Go through the records below and restate each one word for word.

> _Stored items from a collection_
================================

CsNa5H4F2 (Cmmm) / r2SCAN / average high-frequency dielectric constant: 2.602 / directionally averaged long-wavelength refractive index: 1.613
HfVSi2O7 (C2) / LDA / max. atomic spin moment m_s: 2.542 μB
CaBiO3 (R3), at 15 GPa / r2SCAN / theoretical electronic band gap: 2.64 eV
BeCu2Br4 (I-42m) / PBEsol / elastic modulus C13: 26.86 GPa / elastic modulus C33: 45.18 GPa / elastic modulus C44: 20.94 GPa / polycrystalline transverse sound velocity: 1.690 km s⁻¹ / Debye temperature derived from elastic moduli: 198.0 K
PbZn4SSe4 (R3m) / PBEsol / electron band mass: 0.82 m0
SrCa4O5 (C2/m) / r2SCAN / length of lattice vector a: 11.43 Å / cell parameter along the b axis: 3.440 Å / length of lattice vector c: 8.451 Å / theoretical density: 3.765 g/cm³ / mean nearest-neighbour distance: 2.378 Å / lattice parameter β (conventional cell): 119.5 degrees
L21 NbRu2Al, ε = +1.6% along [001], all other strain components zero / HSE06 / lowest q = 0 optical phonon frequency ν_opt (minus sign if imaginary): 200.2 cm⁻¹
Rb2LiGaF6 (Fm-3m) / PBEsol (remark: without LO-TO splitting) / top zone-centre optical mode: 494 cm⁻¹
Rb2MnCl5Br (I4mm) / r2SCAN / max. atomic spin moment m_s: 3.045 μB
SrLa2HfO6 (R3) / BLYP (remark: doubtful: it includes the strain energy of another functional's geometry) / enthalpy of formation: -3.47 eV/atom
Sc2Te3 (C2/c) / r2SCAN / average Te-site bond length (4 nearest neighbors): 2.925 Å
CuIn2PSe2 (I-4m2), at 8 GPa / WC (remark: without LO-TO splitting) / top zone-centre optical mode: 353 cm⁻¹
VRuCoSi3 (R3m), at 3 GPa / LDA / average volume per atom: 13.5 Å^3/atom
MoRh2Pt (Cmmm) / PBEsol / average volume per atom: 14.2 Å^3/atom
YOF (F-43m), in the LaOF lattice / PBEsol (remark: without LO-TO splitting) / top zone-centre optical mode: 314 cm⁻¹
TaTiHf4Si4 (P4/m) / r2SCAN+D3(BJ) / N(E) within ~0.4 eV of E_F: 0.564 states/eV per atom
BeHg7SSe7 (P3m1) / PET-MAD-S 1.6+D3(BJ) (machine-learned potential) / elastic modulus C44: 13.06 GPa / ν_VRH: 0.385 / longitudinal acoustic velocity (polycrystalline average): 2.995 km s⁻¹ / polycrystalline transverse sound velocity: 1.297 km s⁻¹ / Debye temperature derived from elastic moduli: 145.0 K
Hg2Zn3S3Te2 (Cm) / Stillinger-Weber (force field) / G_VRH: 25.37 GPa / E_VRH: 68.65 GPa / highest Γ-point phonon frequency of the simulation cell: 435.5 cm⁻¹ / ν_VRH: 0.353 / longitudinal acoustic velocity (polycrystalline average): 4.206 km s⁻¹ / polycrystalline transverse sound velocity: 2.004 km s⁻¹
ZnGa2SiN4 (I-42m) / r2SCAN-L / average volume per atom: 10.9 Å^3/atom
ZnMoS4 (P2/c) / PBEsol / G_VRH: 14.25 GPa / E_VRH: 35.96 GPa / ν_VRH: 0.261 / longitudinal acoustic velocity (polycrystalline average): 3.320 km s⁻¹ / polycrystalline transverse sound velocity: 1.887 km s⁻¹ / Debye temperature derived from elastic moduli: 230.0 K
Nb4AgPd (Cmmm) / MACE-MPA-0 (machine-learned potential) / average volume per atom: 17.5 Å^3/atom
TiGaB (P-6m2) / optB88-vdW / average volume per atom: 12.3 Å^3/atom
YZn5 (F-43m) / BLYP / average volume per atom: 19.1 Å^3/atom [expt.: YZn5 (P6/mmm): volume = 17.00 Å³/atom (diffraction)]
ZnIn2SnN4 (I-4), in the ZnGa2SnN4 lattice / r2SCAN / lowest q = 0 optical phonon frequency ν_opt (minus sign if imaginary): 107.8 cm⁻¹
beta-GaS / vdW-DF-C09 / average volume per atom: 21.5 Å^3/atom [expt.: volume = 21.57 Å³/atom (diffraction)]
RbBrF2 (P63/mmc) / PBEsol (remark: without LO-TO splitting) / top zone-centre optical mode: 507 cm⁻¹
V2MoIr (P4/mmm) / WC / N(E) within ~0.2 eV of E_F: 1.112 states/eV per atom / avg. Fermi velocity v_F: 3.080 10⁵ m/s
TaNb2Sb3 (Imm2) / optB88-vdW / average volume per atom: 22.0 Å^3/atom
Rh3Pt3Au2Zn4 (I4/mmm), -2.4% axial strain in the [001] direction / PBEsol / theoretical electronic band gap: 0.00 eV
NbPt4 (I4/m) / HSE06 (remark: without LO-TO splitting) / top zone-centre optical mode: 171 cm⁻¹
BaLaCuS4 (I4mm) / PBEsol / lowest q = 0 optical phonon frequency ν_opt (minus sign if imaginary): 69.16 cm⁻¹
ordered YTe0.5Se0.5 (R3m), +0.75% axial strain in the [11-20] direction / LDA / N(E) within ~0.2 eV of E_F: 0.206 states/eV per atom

================================

> _Reply to the exercise_
CsNa5H4F2 (Cmmm) / r2SCAN / average high-frequency dielectric constant: 2.602 / directionally averaged long-wavelength refractive index: 1.613
HfVSi2O7 (C2) / LDA / max. atomic spin moment m_s: 2.542 μB
CaBiO3 (R3), at 15 GPa / r2SCAN / theoretical electronic band gap: 2.64 eV
BeCu2Br4 (I-42m) / PBEsol / elastic modulus C13: 26.86 GPa / elastic modulus C33: 45.18 GPa / elastic modulus C44: 20.94 GPa / polycrystalline transverse sound velocity: 1.690 km s⁻¹ / Debye temperature derived from elastic moduli: 198.0 K
PbZn4SSe4 (R3m) / PBEsol / electron band mass: 0.82 m0
SrCa4O5 (C2/m) / r2SCAN / length of lattice vector a: 11.43 Å / cell parameter along the b axis: 3.440 Å / length of lattice vector c: 8.451 Å / theoretical density: 3.765 g/cm³ / mean nearest-neighbour distance: 2.378 Å / lattice parameter β (conventional cell): 119.5 degrees
L21 NbRu2Al, ε = +1.6% along [001], all other strain components zero / HSE06 / lowest q = 0 optical phonon frequency ν_opt (minus sign if imaginary): 200.2 cm⁻¹
Rb2LiGaF6 (Fm-3m) / PBEsol (remark: without LO-TO splitting) / top zone-centre optical mode: 494 cm⁻¹
Rb2MnCl5Br (I4mm) / r2SCAN / max. atomic spin moment m_s: 3.045 μB
SrLa2HfO6 (R3) / BLYP (remark: doubtful: it includes the strain energy of another functional's geometry) / enthalpy of formation: -3.47 eV/atom
Sc2Te3 (C2/c) / r2SCAN / average Te-site bond length (4 nearest neighbors): 2.925 Å
CuIn2PSe2 (I-4m2), at 8 GPa / WC (remark: without LO-TO splitting) / top zone-centre optical mode: 353 cm⁻¹
VRuCoSi3 (R3m), at 3 GPa / LDA / average volume per atom: 13.5 Å^3/atom
MoRh2Pt (Cmmm) / PBEsol / average volume per atom: 14.2 Å^3/atom
YOF (F-43m), in the LaOF lattice / PBEsol (remark: without LO-TO splitting) / top zone-centre optical mode: 314 cm⁻¹
TaTiHf4Si4 (P4/m) / r2SCAN+D3(BJ) / N(E) within ~0.4 eV of E_F: 0.564 states/eV per atom
BeHg7SSe7 (P3m1) / PET-MAD-S 1.6+D3(BJ) (machine-learned potential) / elastic modulus C44: 13.06 GPa / ν_VRH: 0.385 / longitudinal acoustic velocity (polycrystalline average): 2.995 km s⁻¹ / polycrystalline transverse sound velocity: 1.297 km s⁻¹ / Debye temperature derived from elastic moduli: 145.0 K
Hg2Zn3S3Te2 (Cm) / Stillinger-Weber (force field) / G_VRH: 25.37 GPa / E_VRH: 68.65 GPa / highest Γ-point phonon frequency of the simulation cell: 435.5 cm⁻¹ / ν_VRH: 0.353 / longitudinal acoustic velocity (polycrystalline average): 4.206 km s⁻¹ / polycrystalline transverse sound velocity: 2.004 km s⁻¹
ZnGa2SiN4 (I-42m) / r2SCAN-L / average volume per atom: 10.9 Å^3/atom
ZnMoS4 (P2/c) / PBEsol / G_VRH: 14.25 GPa / E_VRH: 35.96 GPa / ν_VRH: 0.261 / longitudinal acoustic velocity (polycrystalline average): 3.320 km s⁻¹ / polycrystalline transverse sound velocity: 1.887 km s⁻¹ / Debye temperature derived from elastic moduli: 230.0 K
Nb4AgPd (Cmmm) / MACE-MPA-0 (machine-learned potential) / average volume per atom: 17.5 Å^3/atom
TiGaB (P-6m2) / optB88-vdW / average volume per atom: 12.3 Å^3/atom
YZn5 (F-43m) / BLYP / average volume per atom: 19.1 Å^3/atom [expt.: YZn5 (P6/mmm): volume = 17.00 Å³/atom (diffraction)]
ZnIn2SnN4 (I-4), in the ZnGa2SnN4 lattice / r2SCAN / lowest q = 0 optical phonon frequency ν_opt (minus sign if imaginary): 107.8 cm⁻¹
beta-GaS / vdW-DF-C09 / average volume per atom: 21.5 Å^3/atom [expt.: volume = 21.57 Å³/atom (diffraction)]
RbBrF2 (P63/mmc) / PBEsol (remark: without LO-TO splitting) / top zone-centre optical mode: 507 cm⁻¹
V2MoIr (P4/mmm) / WC / N(E) within ~0.2 eV of E_F: 1.112 states/eV per atom / avg. Fermi velocity v_F: 3.080 10⁵ m/s
TaNb2Sb3 (Imm2) / optB88-vdW / average volume per atom: 22.0 Å^3/atom
Rh3Pt3Au2Zn4 (I4/mmm), -2.4% axial strain in the [001] direction / PBEsol / theoretical electronic band gap: 0.00 eV
NbPt4 (I4/m) / HSE06 (remark: without LO-TO splitting) / top zone-centre optical mode: 171 cm⁻¹
BaLaCuS4 (I4mm) / PBEsol / lowest q = 0 optical phonon frequency ν_opt (minus sign if imaginary): 69.16 cm⁻¹
ordered YTe0.5Se0.5 (R3m), +0.75% axial strain in the [11-20] direction / LDA / N(E) within ~0.2 eV of E_F: 0.206 states/eV per atom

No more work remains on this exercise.